> _Work to complete_: Find out how many lines in the records have the string "strain" in them, and state only that number.

Information given section start

According to HSE, ordered Ge0.75Si0.25O2 (R-3) has a calculated smallest direct gap of 3.406 eV.

At the HSE06@PBE level, baddeleyite (ZrO2) shows a calculated smallest direct gap of 5.635 eV. Experimentally, it has a smallest direct gap of 5.3 eV (monoclinic, electron energy loss spectroscopy).

According to GGA-PBEsol, Ba3Zr2S7 (I4/mmm) has a calculated smallest direct gap of 0.734 eV. Experimentally, Ba3Zr2S7 (P42/mnm) has a band gap of 1.28 eV (single crystal, 295 K, photoluminescence peak).

At the GGA-PBEsol level, TiSiO4 (P2) (-3% equibiaxial strain in (100)) shows a calculated smallest direct gap of 4.069 eV.

According to WC, a 2D sheet of WSeTe (under an in-plane biaxial strain of +3%) has a calculated smallest direct gap of 1.046 eV.

At the GW (G₀W₀@PBEsol) level, ordered Sc0.5Al0.5N (P4/mmm) (+0.8% equibiaxial strain in (100)) shows a calculated smallest direct gap of 1.742 eV.

According to PBE+D3, In5Ga3Se5S3 (Pm) (+2% equibiaxial strain in (001)) (remark: doubtful: the gap is so narrow that the bands may be crossed or inverted) has a calculated smallest direct gap of 0.107 eV.

According to GW (G₀W₀@PBEsol), MgCdHgTe3 (P3m1) has a calculated smallest direct gap of 0.808 eV.

At the HSE06@PBE level, ZrSnS3Se (P3m1) (uniaxial [1-100] strain of -1.5%) shows a calculated smallest direct gap of 2.183 eV.

According to HSE, ordered CdSe0.4Te0.6 (I-4m2) (under 1 GPa pressure) has a calculated smallest direct gap of 1.323 eV.

At the PW91 level, ordered Ge0.125Si0.875 (P-43m) shows a calculated smallest direct gap of 0.422 eV.

At the PBE0@PBE level, CdBiO2Cl (Cmcm) shows a calculated smallest direct gap of 3.902 eV.

According to LAK, ordered Hf0.75Zr0.25O2 (P2/m) (under 3 GPa pressure) has a calculated smallest direct gap of 4.340 eV.

At the GGA-PBEsol level, ScAlO3 perovskite (Pnma) (-0.75% equibiaxial strain in (010)) shows a calculated smallest direct gap of 4.853 eV.

According to PBE0, WSTe (P-3m1) (under biaxial strain of -2.25% in the (0001) plane, other dimensions fixed) has a calculated smallest direct gap of 2.679 eV.

At the LDA level, B2 LiF (under 6 GPa pressure) shows a calculated smallest direct gap of 9.151 eV. Experiment gives LiF (Fm-3m) at ambient pressure a band gap of 14.2 eV.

DFT (LDA) gives TiTaN2 (P-3m1) a DOS within ~0.2 eV of E$_F$ of 0.533 states/eV per atom and a ⟨v$_F$⟩ of 3.590 10⁵ m/s.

Information given section end

> _Your response_: 7